Akasaka is based off Feng's visual novel released back in 2007. The plot revolves around a boy by the name of Jun'ichi Nagase, who attends a prestigious high school and seems to bear some kind of tough reputation from middle school. Think typical harem school comedy male protagonist. There, I just developed the character to the same degree 12 episodes of Akasaka did. Anyhow, a naive aloof rich girl, Katagiri Yuuhi (CV: Kugimiya Rie), transfers to Jun'ichi's school and Jun'ichi, out of some act of divine inspiration kisses her, causing unspeakable chaos. Then, to close out a rather promising first episode and establish a quite original premise, it turns out that Yuuhi is Junichi's fiancee due to an arranged marriage.

Akasaka's female cast is chock full eye-catching and potentially interesting characters. Expectations: high. The series proceeds to do nothing with all but two of the girls. Expectations: failed.

Like many similar anime, Akasaka's plot (the plot is essentially just the premise) takes a back seat episodes 3-10 for some good unrelated episodes of fun. That's fine! It's a structure that has worked countless times. And by all means it can work here. But instead, Akasaka is filled extremely cliche situations solved in extremely cliche ways. For example, Jun'ichi's sister Minato (CV: Hirano Aya) takes Yuuhi shopping in a supermarket to make dinner. Six minutes of pointless dialogue about how amazed Yuuhi is of instant curry follows. We get it after the first few lines! Yuuhi talks about how she eats at home as Kugimiya Rie butchers French Japanese transliteration. She's rich, naive, aloof, we get that.

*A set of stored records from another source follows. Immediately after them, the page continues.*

First-principles data

Ti2Cu3Ga (P4/mmm), on the lattice of Ti2Ru3Ga / revTPSS / net magnetization: 0.20 μB per atom
HfS<sub>2</sub>Se<sub>2</sub>V (C2/m, monoclinic) / DFT (r2SCAN) / net magnetization: 0.17 μB per atom
Cl<sub>2</sub>HgMn (C2/m, monoclinic), (010)-plane biaxial strain: +1.6% / TASK / net magnetization: 0.00 μB per atom
Ni<sub>3</sub>Zn (P4/mmm, tetragonal) / SCAN+rVV10 / net magnetization: 0.40 μB per atom
Pd2Co3In3 (P-62m) / PBEsol+SOC / net magnetization: 0.52 μB per atom
Se<sub>8</sub>Sn<sub>3</sub>V (P2/m, monoclinic) / r²SCAN+D3(BJ) / net magnetization: 0.09 μB per atom
CoCu<sub>6</sub>Pt<sub>5</sub> (P-62m, hexagonal) / DFT (PBEsol) / net magnetization: 0.14 μB per atom
Ag<sub>2</sub>NiRu (Fm-3m, cubic) / LDA (VWN) / net magnetization: 0.56 μB per atom
AgCo<sub>2</sub>Ru (P3m1, trigonal), under 3 GPa / OFR2 / net magnetization: 0.78 μB per atom
Co<sub>4</sub>Ni (Immm, orthorhombic), (100)-plane biaxial strain: +2.4% / MS0 / net magnetization: 1.57 μB per atom
CrF<sub>6</sub>Zn (R-3, rhombohedral), uniaxial strain ∥ [0001]: -2.4% / DFT (r2SCAN) / net magnetization: 0.25 μB per atom
MnFe2Al3 (P4/mmm), at 12 GPa / hybrid DFT (HSE06) (remark: doubtful: the run may have ended in a false, metastable or unconverged electronic or spin state) / net magnetization: 0.58 μB per atom
CoGaPtZn (F-43m, cubic) / AM05 (remark: not the ground state) / net magnetization: 0.09 μB per atom
Cr<sub>2</sub>Rh<sub>9</sub>W (P-3m1, trigonal) / optB88-vdW / net magnetization: 0.26 μB per atom
BCoMn (Fmmm, orthorhombic) / DFT (r2SCAN) / net magnetization: 1.06 μB per atom
AgNi<sub>5</sub> (P4/mmm, tetragonal), cell parameters taken from Pd<sub>5</sub>Ag / DFT (r2SCAN) (remark: doubtful: a control may not isolate what it is meant to, or may not be quite as described) / net magnetization: 0.64 μB per atom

Within hybrid DFT (HSE06), ordered Ga0.6Al0.4P0.4Sb0.6 (R3m, no. 160) (remark: doubtful) is found to have a calculated minimum direct energy gap of 0.242 eV.
cubic CdO2 (Pa-3) was studied in DFT-PBEsol, where its calculated minimum direct energy gap equals 1.309 eV.
Within WC, KRbMg2P2 (P4mm) is found to have a calculated minimum direct energy gap of 1.597 eV.
Within DSH, ordered Sn0.5Si0.5O2 (I-4, no. 82) (pressurized to 2.5 GPa) is found to have a calculated minimum direct energy gap of 7.936 eV.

{"compound": "CuGaSi2P4", "space_group": "Pc, No. 7", "system": "(010)-oriented surface, slab: large", "method": "the study of adsorption in HSE06+D4 (starting from r2SCAN's structures)", "energy change on hydrogen adsorption using the HSE06 hybrid functional with Grimme's D4 dispersion [eV]": -0.37}
{"compound": "Lu3Bi5O12", "space_group": "I-43m, No. 217", "system": "(110)-oriented surface", "method": "r2SCAN", "specific surface energy [J/m^2]": 0.6}
{"compound": "Er2Au", "space_group": "Pnma, No. 62", "method": "r2SCAN", "shear modulus G [GPa]": 27, "Young's modulus E [GPa]": 71}
{"compound": "Y3AlC3", "space_group": "P63/m", "method": "r2SCAN+rVV10", "shear modulus G [GPa]": 75, "Young's modulus E [GPa]": 185}
{"compound": "Re8B8H", "space_group": "P-6m2, No. 187", "system": "no spin", "method": "r2SCAN", "mass per unit volume [g/cm³]": 15.25, "cohesive energy [eV atom⁻¹]": 6.87, "N(EF) [per eV per atom]": 0.229}
{"compound": "Na7O3(OH)", "space_group": "Cmc21, No. 36", "method": "r2SCAN+rVV10", "cell volume per atom [A^3/atom]": 13}
{"compound": "MgAl2SiC3", "space_group": "Pbca", "method": "r2SCAN", "net spin moment [μ_B/atom]": 0.0}
{"compound": "Li11RhMo6O24", "space_group": "P1, No. 1", "system": "(10-1)-oriented surface", "method": "r2SCAN", "specific surface energy [J/m^2]": 0.4}
{"compound": "Y3Bi2Se", "space_group": "P-3m1, No. 164", "method": "r2SCAN+rVV10", "net spin moment [μ_B/atom]": 0.0}
{"compound": "kyanite (Al2SiO5)", "space_group": "P-1", "method": "HSE06", "calculated minimum direct energy gap [eV]": 7.84, "experiment": "band gap = 9.4 eV (kyanite, 300 K, normal-incidence specular reflectance)"}
{"compound": "anhydrous carnotite (KUVO6)", "method": "r2SCAN", "mass per unit volume [g/cm³]": 4.92, "ΔE vs. competing phases [meV per atom]": -42, "cohesive energy [eV atom⁻¹]": 6.03}
{"compound": "CaTi2O4", "space_group": "Cmcm, No. 63", "method": "r2SCAN", "cell volume per atom [A^3/atom]": 11, "experiment": "volume = 10.87 Å³/atom (diffraction)"}
{"compound": "TiWC2", "space_group": "I41/amd, No. 141", "system": "hydrogen at an interstitial site", "method": "r2SCAN", "binding energy of an extra hydrogen atom to the host lattice [eV]": -1.77, "volume occupied by a single inserted H atom [Å³]": 4.7}
{"compound": "Na6LiAl3Ge2O12", "space_group": "Pc, No. 7", "method": "r2SCAN", "net spin moment [μ_B/atom]": 0.0}
{"compound": "BaW6O12", "space_group": "R-3", "method": "r2SCAN", "net spin moment [μ_B/atom]": 0.0}
{"compound": "NdAgThTe4", "space_group": "P2/m, No. 10", "method": "r2SCAN+rVV10", "mass per unit volume [g/cm³]": 6.68, "ΔE vs. competing phases [meV per atom]": 73}
{"compound": "KLiNb2O4", "space_group": "P-3m1", "method": "HSE06", "calculated VBM–CBM gap [eV]": 2.3}
{"compound": "BiTaO4", "space_group": "C2/c, No. 15", "method": "r2SCAN", "cell volume per atom [A^3/atom]": 13, "experiment": "BiTaO4 (Pnna): volume = 13.72 Å³/atom (diffraction)"}
{"compound": "chalcopyrite CdSiAs2", "space_group": "I-42d, No. 122", "method": "DD-RSH-CAM with spin-orbit coupling", "calculated VBM–CBM gap [eV]": 1.5, "experiment": "band gap = 1.55 eV (chalcopyrite, 298 K, direct)"}
{"compound": "PdTaO4", "space_group": "Cmmm", "method": "r2SCAN", "largest atomic magnetic moment [Bohr magnetons]": 0.52, "magnetisation μ0M [T]": 0.00, "magnetic energy difference ΔE = E_other − EFM (lowest-energy other order) [meV per magnetic atom]": -64}
{"compound": "Ni2CuSi", "space_group": "I4/mmm", "method": "r2SCAN", "shear modulus G [GPa]": 58}
{"compound": "Ti2Si3Se", "space_group": "Cmcm", "method": "r2SCAN", "cell volume per atom [A^3/atom]": 16}
{"compound": "Sc3Ni", "space_group": "Pnma, No. 62", "system": "(210)-oriented surface, no spin", "method": "r2SCAN", "work function Φ [eV]": 3.2}
{"compound": "LiCu3Ti2O6", "space_group": "C2/m, No. 12", "method": "HSE06", "calculated minimum direct energy gap [eV]": 2.66, "mass per unit volume [g/cm³]": 4.83, "ΔE vs. competing phases [meV per atom]": -10}
{"compound": "Ag2HgSnTe2S2", "space_group": "C2", "system": "(100) surface", "method": "r2SCAN+rVV10", "remark": "may be polar", "specific surface energy [J/m^2]": 0.7}
{"compound": "CaPbS2", "space_group": "P4/mmm", "system": "(110) surface", "method": "r2SCAN+rVV10", "specific surface energy [J/m^2]": 0.5}
{"compound": "CaCu2O4", "space_group": "P42/mmc, No. 131", "method": "r2SCAN", "net spin moment [μ_B/atom]": 0.0}
{"compound": "LiMgPO4", "space_group": "R3", "system": "(10-10) surface", "method": "r2SCAN", "specific surface energy [J/m^2]": 1.1}
{"compound": "LaAcCoAlO6", "space_group": "P4/nmm, No. 129", "method": "r2SCAN", "bulk modulus B0 [GPa]": 213}
{"compound": "Li3YSb2", "space_group": "P-3m1, No. 164", "method": "r2SCAN+rVV10", "shear modulus G [GPa]": 37, "Young's modulus E [GPa]": 89}
{"compound": "CoTeSe", "space_group": "P21/c, No. 14", "method": "r2SCAN", "mass per unit volume [g/cm³]": 7.40, "ΔE vs. competing phases [meV per atom]": 8, "cohesive energy [eV atom⁻¹]": 3.42, "N(EF) [per eV per atom]": 0.28}
{"compound": "RbCu2Al3O6", "space_group": "R-3m", "method": "r2SCAN", "bulk modulus B0 [GPa]": 164}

Is it supposed to be funny that Yuuhi doesn't know about instant curry and thinks that her cooks and servants don't either? How overblown does the reaction and enlightenment need to be? There are lots of girls in this anime, some who look pretty interesting. Are we going to get episodes about them? With curry? That actually would be pretty awesome...

Watching anime should never be physically painful, but that's what I felt as this series slowly killed itself. It's the pain you feel a promising show wastes all the good things it had going for it and falls into mediocrity. Akasaka occasionally strikes silver (no gold in this show, sorry) with a few lines of interesting dialogue and good animation, but after every good or decent episode or plot development the series feels as if it has some obligation to make up for it by spewing crap at our face. It's like you're at an amusement park and every time you have some fun, a burly security guard has to give you a swift punch in the gut. The ending begins suddenly in the last 3 episodes and was likewise promising. Too bad the conclusion of the series was so predictable that I might as well have drawn the storyboards myself and the things that you didn't predict either have no relevance to the plot or are so cheesy and/or wrong you're better off not predicting it.

I'm a little harsh on this series because it really is a shame. Akasaka goes to show you how bad writing can absolutely destroy a series with everything else going for it. The art is good, the characters and landscapes are well drawn and fun to look at. Akasaka has a voice acting cast that would remind you of the New York Yankees, with the resulting mediocrity to match. When we have Kugimiya Rie (Shana, Louise, Taiga), Inoue Marina (Chiri from Zetsubou Sensei, Yoko from TTGL), Aya Hirano (Haruhi, Konata, Misa from Death Note) and Tanaka Rie (Chi from Chobits, Sugintou) in the same anime, we're going to be excited. I had my eye on this series ever since voice actors were announced and some art was available.

In the end, the voice acting was pretty good but by itself it cannot save a series. The music (besides the terrible OP) is good. It better be good when you have five voice actors with best selling seiyuu albums on your staff. Should there be an OVA about the supporting characters I would most likely flock to it with expectations held high. I've heard that the game this is based off was really cool. Too bad I can't say the same for the anime adaptation.